PROBLEM REQUIREMENTS — Produce the listing below again, exactly as shown.

─── DATASET RECORDS ───

Computed values

GGA-PBEsol gives SrCa2Sb2 [P-3m1] a total (electronic + ionic) dielectric constant of 14.3.

r2SCAN-L predicts that Y$_4$RuNi$_3$ [No. 123] has a density of states within about 0.2 eV of the Fermi energy of 0.559 states/eV per atom.

r²SCAN gives YAgOSe [No. 129] a volume of 18.3 Å³ per atom.

HLE17 gives wurtzite-stannite Cu$_2$CdSiS$_4$ (uniaxially strained by -1.5% along [010]) a calculated bandgap of 1.97 eV. Measurements on unstrained Cu2CdSiS4 (wurtz-stannite, Pmn21) find a band gap of 2.45 eV (300 K, indirect).

optB88-vdW predicts that CdCuOS [No. 129] (ε$_{biax}$ = -1.5% in the (100) plane) has a calculated bandgap of 0.00 eV.

GGA-PBEsol gives SiC [No. 136] a volume of 10.8 Å³ per atom. Measurements on SiC (24-layer polytype, R3m) find a volume of 10.37 Å³/atom (diffraction).

PET-MAD-S 1.6 (machine-learned potential) gives CuGeAsSe [R3m] a volume of 21.9 Å³ per atom.

rMS-RPBEl predicts that K2AsBr5 [No. 5] (remark: doubtful) has a conduction-band effective mass of 1.19 m_e.

PBEsol+SOC predicts that MoMn$_2$Al [No. 225] (-4.5% biaxial strain in (001), no Poisson relaxation) has a magnetic moment of 0.26 μB/atom.

DFT-LDA predicts that GaTaO$_4$ [No. 65] has a wavenumber of the lowest-lying optical phonon at the Brillouin zone centre (negative if imaginary) of 103.1 1/cm.

LDA (VWN) gives ordered Ba$_{0.5}$Sr$_{0.5}$InO$_3$ [No. 225] a density of states within about 0.4 eV of the Fermi energy of 0.835 states/eV per atom.

GGA-PBEsol gives VMo2 [C2/m] (remark: without LO-TO splitting) a highest-frequency Γ mode without LO–TO splitting of 283 1/cm.

r2SCAN+rVV10 gives TaMoSe2Te2 [P3m1] (+1.6% biaxial strain in the (0001) plane) a wavenumber of the lowest-lying optical phonon at the Brillouin zone centre (negative if imaginary) of 19.52 1/cm.

GGA-PBEsol gives Be$_3$CdSe$_2$Te$_2$ [No. 42] a conduction-band effective mass of 0.33 m_e.

r2SCAN+D4 predicts that ordered ZnSe$_{0.25}$Te$_{0.75}$ [No. 25] has a heat of formation of -0.61 eV atom⁻¹.

r²SCAN gives Ba2AlNbO6 [Fm-3m] (+3% uniaxial strain along [111]) a volume of 12.9 Å³ per atom.

GGA-PBEsol gives Ti3N2 [R-3c] a phonon-induced electrical resistivity parallel to the basal plane at 300 K of 39.15 μΩ·cm, a c-axis resistivity due to electron-phonon scattering at 300 K of 25.99 μΩ·cm, a λ$_e$-ph of 0.290 and a mean free path of electrons at 300 K of 6.131 nm.

DFT-LDA predicts that GaBP$_2$ [No. 115] (+2.4% biaxial strain in (110), no Poisson relaxation) has a calculated bandgap of 0.15 eV.

r²SCAN predicts that Ga$_5$N$_2$As$_2$Sb [No. 160] (ε$_{biax}$ = -1% in the (0001) plane) has an E(ε) − E(0) of 2.147 meV per atom and an average of the two in-plane principal stresses (tension taken as positive) of -1.813 GPa.

TASK predicts that Zn$_2$HgBiI$_3$ [No. 6] (remark: doubtful: the gap is so narrow that the bands may be inverted) has a conduction-band effective mass of 0.07 m_e.

r2SCAN+rVV10 predicts that SrRhO$_6$I [No. 149] has a conduction-band effective mass of 0.92 m_e.

PET-MAD-S 1.6 (machine-learned potential) gives Hg$_3$Zn$_3$SeTe$_5$ [No. 156] a Voigt–Reuss–Hill shear modulus of 17.24 GPa, a Hill Young's modulus E$_H$ of 45.72 GPa, a c$_{11}$ of 64.38 GPa, a c$_{12}$ of 32.98 GPa, a c$_{13}$ of 28.27 GPa and a c$_{33}$ of 88.06 GPa.

HSE predicts that ordered Cd$_{0.4}$Zn$_{0.6}$S$_{0.8}$Se$_{0.2}$ [No. 119] has a volume of 22.6 Å³ per atom.

SCAN gives Sr$_2$GaNbO$_6$ [No. 87] a calculated bandgap of 3.90 eV. Experiment gives it a band gap of 3.8 eV (powder, diffuse reflectance).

───

OUTPUT OF THE EXERCISE —
Computed values

GGA-PBEsol gives SrCa2Sb2 [P-3m1] a total (electronic + ionic) dielectric constant of 14.3.

r2SCAN-L predicts that Y$_4$RuNi$_3$ [No. 123] has a density of states within about 0.2 eV of the Fermi energy of 0.559 states/eV per atom.

r²SCAN gives YAgOSe [No. 129] a volume of 18.3 Å³ per atom.

HLE17 gives wurtzite-stannite Cu$_2$CdSiS$_4$ (uniaxially strained by -1.5% along [010]) a calculated bandgap of 1.97 eV. Measurements on unstrained Cu2CdSiS4 (wurtz-stannite, Pmn21) find a band gap of 2.45 eV (300 K, indirect).

optB88-vdW predicts that CdCuOS [No. 129] (ε$_{biax}$ = -1.5% in the (100) plane) has a calculated bandgap of 0.00 eV.

GGA-PBEsol gives SiC [No. 136] a volume of 10.8 Å³ per atom. Measurements on SiC (24-layer polytype, R3m) find a volume of 10.37 Å³/atom (diffraction).

PET-MAD-S 1.6 (machine-learned potential) gives CuGeAsSe [R3m] a volume of 21.9 Å³ per atom.

rMS-RPBEl predicts that K2AsBr5 [No. 5] (remark: doubtful) has a conduction-band effective mass of 1.19 m_e.

PBEsol+SOC predicts that MoMn$_2$Al [No. 225] (-4.5% biaxial strain in (001), no Poisson relaxation) has a magnetic moment of 0.26 μB/atom.

DFT-LDA predicts that GaTaO$_4$ [No. 65] has a wavenumber of the lowest-lying optical phonon at the Brillouin zone centre (negative if imaginary) of 103.1 1/cm.

LDA (VWN) gives ordered Ba$_{0.5}$Sr$_{0.5}$InO$_3$ [No. 225] a density of states within about 0.4 eV of the Fermi energy of 0.835 states/eV per atom.

GGA-PBEsol gives VMo2 [C2/m] (remark: without LO-TO splitting) a highest-frequency Γ mode without LO–TO splitting of 283 1/cm.

r2SCAN+rVV10 gives TaMoSe2Te2 [P3m1] (+1.6% biaxial strain in the (0001) plane) a wavenumber of the lowest-lying optical phonon at the Brillouin zone centre (negative if imaginary) of 19.52 1/cm.

GGA-PBEsol gives Be$_3$CdSe$_2$Te$_2$ [No. 42] a conduction-band effective mass of 0.33 m_e.

r2SCAN+D4 predicts that ordered ZnSe$_{0.25}$Te$_{0.75}$ [No. 25] has a heat of formation of -0.61 eV atom⁻¹.

r²SCAN gives Ba2AlNbO6 [Fm-3m] (+3% uniaxial strain along [111]) a volume of 12.9 Å³ per atom.

GGA-PBEsol gives Ti3N2 [R-3c] a phonon-induced electrical resistivity parallel to the basal plane at 300 K of 39.15 μΩ·cm, a c-axis resistivity due to electron-phonon scattering at 300 K of 25.99 μΩ·cm, a λ$_e$-ph of 0.290 and a mean free path of electrons at 300 K of 6.131 nm.

DFT-LDA predicts that GaBP$_2$ [No. 115] (+2.4% biaxial strain in (110), no Poisson relaxation) has a calculated bandgap of 0.15 eV.

r²SCAN predicts that Ga$_5$N$_2$As$_2$Sb [No. 160] (ε$_{biax}$ = -1% in the (0001) plane) has an E(ε) − E(0) of 2.147 meV per atom and an average of the two in-plane principal stresses (tension taken as positive) of -1.813 GPa.

TASK predicts that Zn$_2$HgBiI$_3$ [No. 6] (remark: doubtful: the gap is so narrow that the bands may be inverted) has a conduction-band effective mass of 0.07 m_e.

r2SCAN+rVV10 predicts that SrRhO$_6$I [No. 149] has a conduction-band effective mass of 0.92 m_e.

PET-MAD-S 1.6 (machine-learned potential) gives Hg$_3$Zn$_3$SeTe$_5$ [No. 156] a Voigt–Reuss–Hill shear modulus of 17.24 GPa, a Hill Young's modulus E$_H$ of 45.72 GPa, a c$_{11}$ of 64.38 GPa, a c$_{12}$ of 32.98 GPa, a c$_{13}$ of 28.27 GPa and a c$_{33}$ of 88.06 GPa.

HSE predicts that ordered Cd$_{0.4}$Zn$_{0.6}$S$_{0.8}$Se$_{0.2}$ [No. 119] has a volume of 22.6 Å³ per atom.

SCAN gives Sr$_2$GaNbO$_6$ [No. 87] a calculated bandgap of 3.90 eV. Experiment gives it a band gap of 3.8 eV (powder, diffuse reflectance).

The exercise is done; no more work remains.